[STUDY TEXT — start]

The goal of this tutorial is to break down all the parts of the variational autoencoder and discuss them from fundamentals.
Suppose we have samples from an (unknown) underlying distribution $w_i \sim p_D(w)$, and we want to learn what $p_D(w)$ is.
This problem is extremely general, and many learning problems fall under this viewpoint. Take $w = y|x$, then this would be a supervised learning problem of learning $p_D(y|x)$.
We would want to approximate the true distribution $p_D(w)$ with a parametric approximation $q_\theta(w)$. Any objective between distributions can be used. A notable one is the (forward) KL divergence $KL(p_D(w)\;||\; q_\theta(w))$.
In the special case of a classification problem with $K$ classes, this objective is the cross entropy (CE) loss.
$$ \min_\theta KL(p_D(y|x)\;||\; q_\theta(y|x)) = \underbrace{\mathbb{E}_{t \sim p_D(y|x)}[\log p_D(t|x) - \log q_\theta(t|x)]}_{\text{definition}} = \underbrace{\mathbb{E}_{t \sim p_D(y|x)}[\log p_D(t|x)]}_{\text{no effect on optimization of $\theta$}} - \mathbb{E}_{t \sim p_D(y|x)} [\log q_\theta(t|x)] $$The first term does not depend on $\theta$, and we evaluate the second term with a single sample to obtain the CE loss:
$$ -\mathbb{E}_{t \sim p_D(y|x)} [\log q_\theta(t|x)] = - \log q_\theta(t|x) $$More generally, if we just want to learn an approximate distribution $q_\theta(w)$ to $p_D(w)$, many problems arise.
Model constraint. $q_\theta$ needs to be normalized, ie. $\int_w q_\theta(w) dw = 1$. In classification, $w = y|x$ is a discrete distribution with only $K$ possible values, so we can just enforce the sum to be 1 (e.g. by using softmax).

[STUDY TEXT — finish]

# EXERCISES TO COMPLETE:
[1] According to the variational autoencoder tutorial, what loss does the forward KL divergence objective become in a classification problem with $K$ classes?
[2] Look at the sentence of the variational autoencoder tutorial that begins "We would want to approximate" and list every mathematical expression set between single dollar signs in it.

[SOURCE INFORMATION — start]

Relaxed structures from a DFT study of H2S adsorbed on bare θ-TaN(0001), ending in Ta

They can include metastable forms and reference structures, such as a clean host or a free molecule. Learned potentials proposed many of the starting structures, and made any amorphous part.

A slab (H2N36STa48), relaxed in r2SCAN+rVV10 with the first 36 atoms held:
87
Lattice="10.1499 0 0 -5.0749 8.79 0 0 0 26" pbc="T T F"
Ta 0 0 5
Ta 5.075 0 5
Ta 2.537 1.465 5
Ta 7.612 1.465 5
Ta 0 2.93 5
Ta 5.075 2.93 5
Ta -2.537 4.395 5
Ta 2.537 4.395 5
Ta 0 5.86 5
Ta 5.075 5.86 5
Ta -2.537 7.325 5
Ta 2.537 7.325 5
N 3.383 0 6.44
N 8.458 0 6.44
N 0.846 1.465 6.44
N 5.921 1.465 6.44
N -1.692 2.93 6.44
N 3.383 2.93 6.44
N 0.846 4.395 6.44
N 5.921 4.395 6.44
N -1.692 5.86 6.44
N 3.383 5.86 6.44
N -4.229 7.325 6.44
N 0.846 7.325 6.44
Ta 0 0 7.88
Ta 5.075 0 7.88
Ta 2.537 1.465 7.88
Ta 7.612 1.465 7.88
Ta 0 2.93 7.88
Ta 5.075 2.93 7.88
Ta -2.537 4.395 7.88
Ta 2.537 4.395 7.88
Ta 0 5.86 7.88
Ta 5.075 5.86 7.88
Ta -2.537 7.325 7.88
Ta 2.537 7.325 7.88
N 3.383 -0.001 9.322
N 0.844 1.466 9.322
N 5.92 1.464 9.322
N -1.692 2.93 9.326
N 3.384 2.929 9.321
N 0.844 4.393 9.323
N 5.923 4.394 9.322
N -1.693 5.857 9.323
N 3.383 5.859 9.322
N -4.23 7.325 9.321
N 0.845 7.324 9.322
N 3.383 8.789 9.322
Ta -0.001 0.001 10.768
Ta 2.539 1.466 10.766
Ta 7.614 1.467 10.77
Ta -0.001 2.93 10.776
Ta 5.076 2.93 10.768
Ta -2.537 4.394 10.776
Ta 2.537 4.394 10.767
Ta -0.002 5.857 10.768
Ta 5.075 5.862 10.766
Ta -2.538 7.324 10.767
Ta 2.537 7.324 10.767
Ta -0.001 8.789 10.767
N 3.381 0.002 12.178
N 0.852 1.458 12.18
N 5.917 1.46 12.175
N -1.692 2.93 12.196
N 3.389 2.928 12.176
N 0.849 4.401 12.186
N 5.911 4.397 12.18
N -1.688 5.865 12.186
N 3.386 5.86 12.178
N 0.841 7.317 12.178
N 5.916 7.329 12.176
N 3.381 8.784 12.175
Ta 10.143 0.002 13.647
Ta 7.585 1.419 13.639
Ta 2.53 1.471 13.641
Ta 5.079 2.925 13.647
Ta 2.56 4.402 13.641
Ta 0.007 5.872 13.632
Ta 5.084 5.856 13.641
Ta -2.543 7.348 13.641
Ta 2.533 7.315 13.647
Ta -0.007 8.781 13.647
Ta 0.028 2.921 13.673
Ta 7.591 4.415 13.673
S -1.215 3.755 15.637
H 8.454 2.922 16.605
H -0.713 4.624 16.576

A slab (H2N36STa48), relaxed in r2SCAN+rVV10 with the first 36 atoms held:
87
Lattice="10.1499 0 0 -5.0749 8.79 0 0 0 26" pbc="T T F"
Ta 0 0 5
Ta 5.075 0 5
Ta 2.537 1.465 5
Ta 7.612 1.465 5
Ta 0 2.93 5
Ta 5.075 2.93 5
Ta -2.537 4.395 5
Ta 2.537 4.395 5
Ta 0 5.86 5
Ta 5.075 5.86 5
Ta -2.537 7.325 5
Ta 2.537 7.325 5
N 3.383 0 6.44
N 8.458 0 6.44
N 0.846 1.465 6.44
N 5.921 1.465 6.44
N -1.692 2.93 6.44
N 3.383 2.93 6.44
N 0.846 4.395 6.44
N 5.921 4.395 6.44
N -1.692 5.86 6.44
N 3.383 5.86 6.44
N -4.229 7.325 6.44
N 0.846 7.325 6.44
Ta 0 0 7.88
Ta 5.075 0 7.88
Ta 2.537 1.465 7.88
Ta 7.612 1.465 7.88
Ta 0 2.93 7.88
Ta 5.075 2.93 7.88
Ta -2.537 4.395 7.88
Ta 2.537 4.395 7.88
Ta 0 5.86 7.88
Ta 5.075 5.86 7.88
Ta -2.537 7.325 7.88
Ta 2.537 7.325 7.88
N 3.381 0 9.322
N 0.844 1.467 9.322
N 5.919 1.463 9.322
N -1.691 2.929 9.322
N 3.381 2.931 9.323
N 0.846 4.394 9.328
N 5.922 4.394 9.321
N -1.691 5.86 9.324
N 3.383 5.857 9.322
N -4.228 7.324 9.323
N 0.844 7.323 9.323
N 3.382 8.787 9.32
Ta 5.072 0 10.767
Ta 2.534 1.469 10.768
Ta 7.611 1.461 10.763
Ta -0.002 2.931 10.777
Ta 5.076 2.931 10.764
Ta -2.533 4.394 10.768
Ta 2.538 4.396 10.777
Ta -0.001 5.859 10.777
Ta 5.078 5.859 10.765
Ta -2.538 7.328 10.77
Ta 2.535 7.321 10.767
Ta 5.074 8.789 10.764
N 3.376 0.011 12.186
N 0.839 1.462 12.174
N 5.919 1.463 12.179
N 3.388 2.928 12.174
N 8.447 2.918 12.177
N 0.85 4.392 12.223
N 5.929 4.391 12.177
N -1.698 5.863 12.181
N 3.392 5.865 12.178
N -4.231 7.326 12.184
N 0.845 7.331 12.177
N 3.379 8.783 12.174
Ta -0.006 0.01 13.638
Ta 2.53 1.461 13.636
Ta 7.6 1.455 13.635
Ta 5.064 2.907 13.636
Ta 7.588 4.371 13.636
Ta 5.098 5.855 13.637
Ta -2.537 7.326 13.647
Ta 2.574 7.346 13.637
Ta -0.011 8.782 13.643
Ta -0.033 2.9 13.668
Ta 2.6 4.409 13.669
Ta -0.006 5.891 13.655
H -3.376 5.856 14.703
H -0.855 7.338 14.728
S 0.886 4.365 15.408

A slab (H2N36STa48), relaxed in rev-vdW-DF2 with the first 36 atoms held:
87
Lattice="10.1844 0 0 -5.0922 8.8199 0 0 0 26.0884" pbc="T T F"
Ta 0 0 5.017
Ta 5.092 0 5.017
Ta 2.546 1.47 5.017
Ta 7.638 1.47 5.017
Ta 0 2.94 5.017
Ta 5.092 2.94 5.017
Ta -2.546 4.41 5.017
Ta 2.546 4.41 5.017
Ta 0 5.88 5.017
Ta 5.092 5.88 5.017
Ta -2.546 7.35 5.017
Ta 2.546 7.35 5.017
N 3.394 0 6.462
N 8.487 0 6.462
N 0.849 1.47 6.462
N 5.941 1.47 6.462
N -1.698 2.94 6.462
N 3.395 2.94 6.462
N 0.849 4.41 6.462
N 5.941 4.41 6.462
N -1.698 5.88 6.462
N 3.394 5.88 6.462
N -4.243 7.35 6.462
N 0.849 7.35 6.462
Ta 0 0 7.907
Ta 5.092 0 7.907
Ta 2.546 1.47 7.907
Ta 7.638 1.47 7.907
Ta 0 2.94 7.907
Ta 5.092 2.94 7.907
Ta -2.546 4.41 7.907
Ta 2.546 4.41 7.907
Ta 0 5.88 7.907
Ta 5.092 5.88 7.907
Ta -2.546 7.35 7.907
Ta 2.546 7.35 7.907
N 3.394 -0.001 9.354
N 8.487 -0.001 9.354
N 0.847 1.472 9.354
N 5.941 1.47 9.354
N -1.697 2.94 9.358
N 3.395 2.94 9.353
N 0.847 4.408 9.355
N 5.944 4.409 9.354
N -1.698 5.878 9.355
N 3.394 5.879 9.354
N 0.848 7.349 9.354
N -4.244 7.35 9.353
Ta 0 0.001 10.804
Ta 2.547 1.471 10.803
Ta 7.639 1.472 10.807
Ta -0.001 2.941 10.812
Ta 5.094 2.94 10.804
Ta -2.545 4.409 10.812
Ta 2.546 4.409 10.804
Ta -0.002 5.877 10.804
Ta 5.093 5.881 10.803
Ta -2.547 7.349 10.804
Ta 2.545 7.349 10.803
Ta -0.001 8.819 10.803
N 3.393 0.003 12.22
N 0.854 1.465 12.222
N 5.936 1.466 12.217
N -1.697 2.941 12.239
N 3.4 2.937 12.219
N 0.851 4.416 12.229
N 5.934 4.412 12.222
N -1.694 5.885 12.23
N 3.398 5.88 12.22
N 0.845 7.343 12.219
N 5.936 7.353 12.219
N 3.394 8.813 12.217
Ta 10.176 0 13.688
Ta 7.614 1.428 13.681
Ta 2.539 1.476 13.683
Ta 0.027 2.928 13.716
Ta 5.096 2.933 13.688
Ta 2.567 4.418 13.684
Ta 7.614 4.428 13.717
Ta 0.01 5.897 13.674
Ta 5.101 5.877 13.683
Ta 2.543 7.34 13.688
Ta -2.55 7.372 13.684
Ta -0.007 8.813 13.688
S -1.218 3.769 15.692
H -0.712 4.646 16.645
H 8.48 2.926 16.667

A slab (H2N36STa48), relaxed in vdW-DF2 with the first 36 atoms held:
87
Lattice="10.427 0 0 -5.2135 9.03 0 0 0 26.7098" pbc="T T F"
Ta 0 0 5.136
Ta 5.214 0 5.136
Ta 2.606 1.505 5.136
Ta 7.82 1.505 5.136
Ta 0 3.01 5.136
Ta 5.214 3.01 5.136
Ta -2.606 4.515 5.136
Ta 2.606 4.515 5.136
Ta 0 6.02 5.136
Ta 5.213 6.02 5.136
Ta -2.606 7.525 5.136
Ta 2.606 7.525 5.136
N 3.475 0 6.616
N 8.689 0 6.616
N 0.869 1.505 6.616
N 6.083 1.505 6.616
N -1.738 3.01 6.616
N 3.475 3.01 6.616
N 0.869 4.515 6.616
N 6.083 4.515 6.616
N -1.738 6.02 6.616
N 3.475 6.02 6.616
N -4.345 7.525 6.616
N 0.869 7.525 6.616
Ta 0 0 8.095
Ta 5.214 0 8.095
Ta 2.606 1.505 8.095
Ta 7.82 1.505 8.095
Ta 0 3.01 8.095
Ta 5.214 3.01 8.095
Ta -2.606 4.515 8.095
Ta 2.606 4.515 8.095
Ta 0 6.02 8.095
Ta 5.213 6.02 8.095
Ta -2.606 7.525 8.095
Ta 2.606 7.525 8.095
N 3.475 -0.001 9.576
N 8.689 -0.001 9.575
N 0.867 1.507 9.577
N 6.082 1.505 9.575
N -1.738 3.01 9.581
N 3.476 3.009 9.576
N 0.867 4.512 9.577
N 6.085 4.514 9.577
N -1.739 6.017 9.577
N 3.475 6.019 9.576
N -4.346 7.525 9.576
N 0.868 7.524 9.576
Ta 0 0.002 11.063
Ta 2.608 1.507 11.061
Ta 7.822 1.508 11.064
Ta -0.002 3.011 11.073
Ta 5.215 3.011 11.063
Ta -2.605 4.514 11.073
Ta 2.607 4.514 11.062
Ta -0.003 6.016 11.061
Ta 5.214 6.022 11.061
Ta -2.608 7.524 11.062
Ta 2.606 7.523 11.06
Ta -0.001 9.029 11.06
N 3.473 0.001 12.502
N 0.872 1.505 12.508
N 6.077 1.499 12.496
N -1.738 3.01 12.523
N 3.481 3.008 12.501
N 0.871 4.519 12.513
N 6.081 4.518 12.508
N -1.736 6.023 12.513
N 3.478 6.018 12.502
N 0.864 7.516 12.498
N 6.078 7.528 12.501
N 3.473 9.023 12.496
Ta 7.788 1.45 14.006
Ta 2.596 1.512 14.016
Ta 5.215 3.001 14.022
Ta 2.627 4.524 14.016
Ta 0.017 6.05 14.001
Ta 5.225 6.014 14.016
Ta -2.609 7.547 14.016
Ta 2.605 7.512 14.02
Ta -0.01 9.022 14.02
Ta 5.205 9.027 14.022
Ta 0.032 2.993 14.063
Ta 7.789 4.534 14.062
S -1.269 3.827 16.106
H 8.656 2.983 17.064
H -0.782 4.694 17.068

A slab (H2N36STa48), relaxed in RPBE with the first 36 atoms held:
87
Lattice="10.2676 0 0 -5.1338 8.892 0 0 0 26.3016" pbc="T T F"
Ta 0 0 5.058
Ta 5.134 0 5.058
Ta 2.566 1.482 5.058
Ta 7.7 1.482 5.058
Ta 0 2.964 5.058
Ta 5.134 2.964 5.058
Ta -2.566 4.446 5.058
Ta 2.566 4.446 5.058
Ta 0 5.928 5.058
Ta 5.134 5.928 5.058
Ta -2.566 7.41 5.058
Ta 2.566 7.41 5.058
N 3.422 0 6.515
N 8.556 0 6.515
N 0.856 1.482 6.515
N 5.99 1.482 6.515
N -1.712 2.964 6.515
N 3.422 2.964 6.515
N 0.856 4.446 6.515
N 5.99 4.446 6.515
N -1.712 5.928 6.515
N 3.422 5.928 6.515
N -4.278 7.41 6.515
N 0.856 7.41 6.515
Ta 0 0 7.971
Ta 5.134 0 7.971
Ta 2.566 1.482 7.971
Ta 7.7 1.482 7.971
Ta 0 2.964 7.971
Ta 5.134 2.964 7.971
Ta -2.566 4.446 7.971
Ta 2.566 4.446 7.971
Ta 0 5.928 7.971
Ta 5.134 5.928 7.971
Ta -2.566 7.41 7.971
Ta 2.566 7.41 7.971
N 3.422 -0.001 9.43
N 8.556 -0.001 9.429
N 0.853 1.484 9.431
N 5.989 1.482 9.429
N -1.711 2.964 9.435
N 3.423 2.963 9.43
N 0.854 4.443 9.431
N 5.992 4.445 9.431
N -1.713 5.925 9.431
N 3.422 5.927 9.43
N -4.279 7.41 9.43
N 0.855 7.409 9.43
Ta -0.001 0.001 10.893
Ta 2.568 1.483 10.891
Ta 7.702 1.484 10.895
Ta -0.001 2.965 10.902
Ta 5.135 2.964 10.893
Ta -2.566 4.445 10.902
Ta 2.567 4.445 10.892
Ta -0.002 5.925 10.892
Ta 5.135 5.93 10.891
Ta -2.568 7.409 10.892
Ta 2.566 7.409 10.89
Ta -0.001 8.891 10.89
N 3.42 0.002 12.317
N 0.861 1.477 12.321
N 5.984 1.477 12.314
N -1.711 2.965 12.338
N 3.428 2.962 12.316
N 5.982 4.448 12.321
N 0.858 4.452 12.328
N -1.707 5.933 12.328
N 3.426 5.927 12.317
N 0.851 7.402 12.316
N 5.985 7.414 12.316
N 3.42 8.885 12.314
Ta 10.26 0 13.799
Ta 7.673 1.435 13.79
Ta 2.559 1.488 13.793
Ta 0.027 2.953 13.832
Ta 5.138 2.958 13.799
Ta 2.589 4.454 13.794
Ta 7.677 4.464 13.833
Ta 0.011 5.947 13.783
Ta 5.143 5.924 13.793
Ta -2.571 7.433 13.794
Ta 2.563 7.399 13.797
Ta -0.008 8.883 13.797
S -1.234 3.79 15.826
H 8.549 2.951 16.802
H -0.733 4.657 16.784

A slab (H2N36STa48), relaxed in rev-vdW-DF2 with the first 36 atoms held:
87
Lattice="10.1844 0 0 -5.0922 8.8199 0 0 0 26.0884" pbc="T T F"
Ta 0 0 5.017
Ta 5.092 0 5.017
Ta 2.546 1.47 5.017
Ta 7.638 1.47 5.017
Ta 0 2.94 5.017
Ta 5.092 2.94 5.017
Ta -2.546 4.41 5.017
Ta 2.546 4.41 5.017
Ta 0 5.88 5.017
Ta 5.092 5.88 5.017
Ta -2.546 7.35 5.017
Ta 2.546 7.35 5.017
N 3.394 0 6.462
N 8.487 0 6.462
N 0.849 1.47 6.462
N 5.941 1.47 6.462
N -1.698 2.94 6.462
N 3.395 2.94 6.462
N 0.849 4.41 6.462
N 5.941 4.41 6.462
N -1.698 5.88 6.462
N 3.394 5.88 6.462
N -4.243 7.35 6.462
N 0.849 7.35 6.462
Ta 0 0 7.907
Ta 5.092 0 7.907
Ta 2.546 1.47 7.907
Ta 7.638 1.47 7.907
Ta 0 2.94 7.907
Ta 5.092 2.94 7.907
Ta -2.546 4.41 7.907
Ta 2.546 4.41 7.907
Ta 0 5.88 7.907
Ta 5.092 5.88 7.907
Ta -2.546 7.35 7.907
Ta 2.546 7.35 7.907
N 3.393 0 9.354
N 0.847 1.472 9.354
N 5.94 1.468 9.354
N -1.697 2.94 9.354
N 3.393 2.941 9.354
N 0.849 4.41 9.36
N 5.943 4.41 9.354
N -1.696 5.88 9.356
N 3.395 5.878 9.354
N -4.242 7.349 9.355
N 0.847 7.348 9.355
N 3.394 8.818 9.353
Ta 5.089 0 10.804
Ta 10.184 -0.001 10.801
Ta 2.543 1.474 10.804
Ta 7.637 1.467 10.8
Ta -0.001 2.941 10.812
Ta 5.093 2.941 10.801
Ta -2.542 4.409 10.805
Ta 2.547 4.411 10.812
Ta -0.001 5.879 10.812
Ta 5.095 5.879 10.802
Ta 2.543 7.346 10.804
Ta -2.546 7.352 10.806
N 3.388 0.009 12.229
N 0.843 1.468 12.216
N 5.939 1.467 12.222
N 3.398 2.938 12.216
N 8.477 2.93 12.219
N 5.948 4.406 12.22
N -1.702 5.881 12.224
N 3.403 5.886 12.221
N -4.244 7.351 12.226
N 0.85 7.356 12.22
N 3.391 8.815 12.216
N 0.853 4.408 12.263
Ta -0.002 0.01 13.68
Ta 2.541 1.462 13.678
Ta 7.626 1.464 13.68
Ta -0.031 2.91 13.708
Ta 5.079 2.917 13.679
Ta 2.608 4.423 13.708
Ta 7.613 4.386 13.679
Ta -0.005 5.909 13.697
Ta 5.11 5.878 13.682
Ta -2.546 7.348 13.691
Ta 2.582 7.375 13.679
Ta -0.008 8.811 13.686
H -3.387 5.876 14.759
H -0.857 7.362 14.782
S 0.883 4.384 15.457

A slab (H2N36STa48), relaxed in vdW-DF2 with the first 36 atoms held:
87
Lattice="10.427 0 0 -5.2135 9.03 0 0 0 26.7098" pbc="T T F"
Ta 0 0 5.136
Ta 5.214 0 5.136
Ta 2.606 1.505 5.136
Ta 7.82 1.505 5.136
Ta 0 3.01 5.136
Ta 5.214 3.01 5.136
Ta -2.606 4.515 5.136
Ta 2.606 4.515 5.136
Ta 0 6.02 5.136
Ta 5.213 6.02 5.136
Ta -2.606 7.525 5.136
Ta 2.606 7.525 5.136
N 3.475 0 6.616
N 8.689 0 6.616
N 0.869 1.505 6.616
N 6.083 1.505 6.616
N -1.738 3.01 6.616
N 3.475 3.01 6.616
N 0.869 4.515 6.616
N 6.083 4.515 6.616
N -1.738 6.02 6.616
N 3.475 6.02 6.616
N -4.345 7.525 6.616
N 0.869 7.525 6.616
Ta 0 0 8.095
Ta 5.214 0 8.095
Ta 2.606 1.505 8.095
Ta 7.82 1.505 8.095
Ta 0 3.01 8.095
Ta 5.214 3.01 8.095
Ta -2.606 4.515 8.095
Ta 2.606 4.515 8.095
Ta 0 6.02 8.095
Ta 5.213 6.02 8.095
Ta -2.606 7.525 8.095
Ta 2.606 7.525 8.095
N 3.474 0 9.576
N 0.867 1.507 9.577
N 6.081 1.503 9.576
N -1.737 3.01 9.576
N 3.473 3.012 9.577
N 0.869 4.514 9.583
N 6.084 4.514 9.576
N -1.737 6.02 9.578
N 3.475 6.017 9.577
N -4.343 7.524 9.577
N 0.867 7.523 9.577
N 3.474 9.028 9.575
Ta 5.21 0 11.061
Ta 10.426 -0.001 11.058
Ta 2.603 1.51 11.062
Ta 7.819 1.501 11.058
Ta -0.001 3.011 11.072
Ta 5.215 3.011 11.059
Ta -2.601 4.515 11.063
Ta 2.607 4.516 11.072
Ta -0.001 6.02 11.072
Ta 5.217 6.019 11.06
Ta -2.607 7.527 11.063
Ta 2.603 7.52 11.062
N 3.467 0.008 12.513
N 0.86 1.502 12.499
N 6.08 1.501 12.506
N 3.482 3.011 12.499
N 8.68 3 12.505
N 6.091 4.512 12.502
N -1.741 6.025 12.508
N 3.486 6.021 12.506
N -4.343 7.525 12.511
N 0.865 7.53 12.503
N 3.471 9.022 12.498
N 0.871 4.516 12.557
Ta -0.001 0.012 14.01
Ta 2.607 1.488 14.006
Ta 7.809 1.5 14.011
Ta -0.034 2.972 14.048
Ta 5.199 2.985 14.01
Ta 2.677 4.527 14.049
Ta 7.789 4.48 14.008
Ta -0.006 6.047 14.034
Ta 5.219 6.017 14.012
Ta -2.613 7.533 14.02
Ta 2.649 7.559 14.009
Ta 0 9.028 14.018
H -3.47 6.012 15.054
H -0.88 7.54 15.085
S 0.902 4.493 15.823

A slab (H2N36STa48), relaxed in RPBE with the first 36 atoms held:
87
Lattice="10.2676 0 0 -5.1338 8.892 0 0 0 26.3016" pbc="T T F"
Ta 0 0 5.058
Ta 5.134 0 5.058
Ta 2.566 1.482 5.058
Ta 7.7 1.482 5.058
Ta 0 2.964 5.058
Ta 5.134 2.964 5.058
Ta -2.566 4.446 5.058
Ta 2.566 4.446 5.058
Ta 0 5.928 5.058
Ta 5.134 5.928 5.058
Ta -2.566 7.41 5.058
Ta 2.566 7.41 5.058
N 3.422 0 6.515
N 8.556 0 6.515
N 0.856 1.482 6.515
N 5.99 1.482 6.515
N -1.712 2.964 6.515
N 3.422 2.964 6.515
N 0.856 4.446 6.515
N 5.99 4.446 6.515
N -1.712 5.928 6.515
N 3.422 5.928 6.515
N -4.278 7.41 6.515
N 0.856 7.41 6.515
Ta 0 0 7.971
Ta 5.134 0 7.971
Ta 2.566 1.482 7.971
Ta 7.7 1.482 7.971
Ta 0 2.964 7.971
Ta 5.134 2.964 7.971
Ta -2.566 4.446 7.971
Ta 2.566 4.446 7.971
Ta 0 5.928 7.971
Ta 5.134 5.928 7.971
Ta -2.566 7.41 7.971
Ta 2.566 7.41 7.971
N 3.421 0 9.43
N 0.853 1.484 9.43
N 5.988 1.48 9.43
N -1.711 2.963 9.43
N 3.42 2.965 9.431
N 0.856 4.446 9.436
N 5.991 4.445 9.43
N -1.71 5.928 9.432
N 3.422 5.925 9.43
N -4.277 7.409 9.431
N 0.854 7.408 9.431
N 3.421 8.89 9.429
Ta 5.131 0 10.892
Ta 10.267 -0.001 10.889
Ta 2.564 1.486 10.892
Ta 7.699 1.479 10.888
Ta -0.002 2.965 10.901
Ta 5.135 2.965 10.889
Ta -2.562 4.446 10.893
Ta 2.568 4.447 10.901
Ta -0.001 5.928 10.901
Ta 5.137 5.927 10.89
Ta -2.567 7.412 10.894
Ta 2.564 7.406 10.892
N 3.415 0.009 12.326
N 0.849 1.48 12.314
N 5.987 1.48 12.319
N 3.427 2.962 12.315
N 8.546 2.954 12.318
N 5.997 4.442 12.317
N -1.717 5.93 12.322
N 3.431 5.933 12.319
N -4.279 7.411 12.324
N 0.856 7.416 12.318
N 3.419 8.886 12.314
N 0.859 4.444 12.363
Ta -0.003 0.012 13.79
Ta 2.563 1.472 13.787
Ta 7.688 1.475 13.789
Ta -0.032 2.936 13.822
Ta 5.12 2.94 13.789
Ta 7.672 4.423 13.789
Ta 2.628 4.459 13.822
Ta 5.153 5.925 13.791
Ta -0.006 5.956 13.81
Ta -2.568 7.41 13.799
Ta 2.605 7.437 13.79
Ta -0.008 8.884 13.796
H -3.419 5.923 14.868
H -0.865 7.423 14.889
S 0.892 4.423 15.583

[SOURCE INFORMATION — finish]

# TASK RESPONSES:
[1] The cross entropy (CE) loss.

[2]
- $p_D(w)$
- $q_\theta(w)$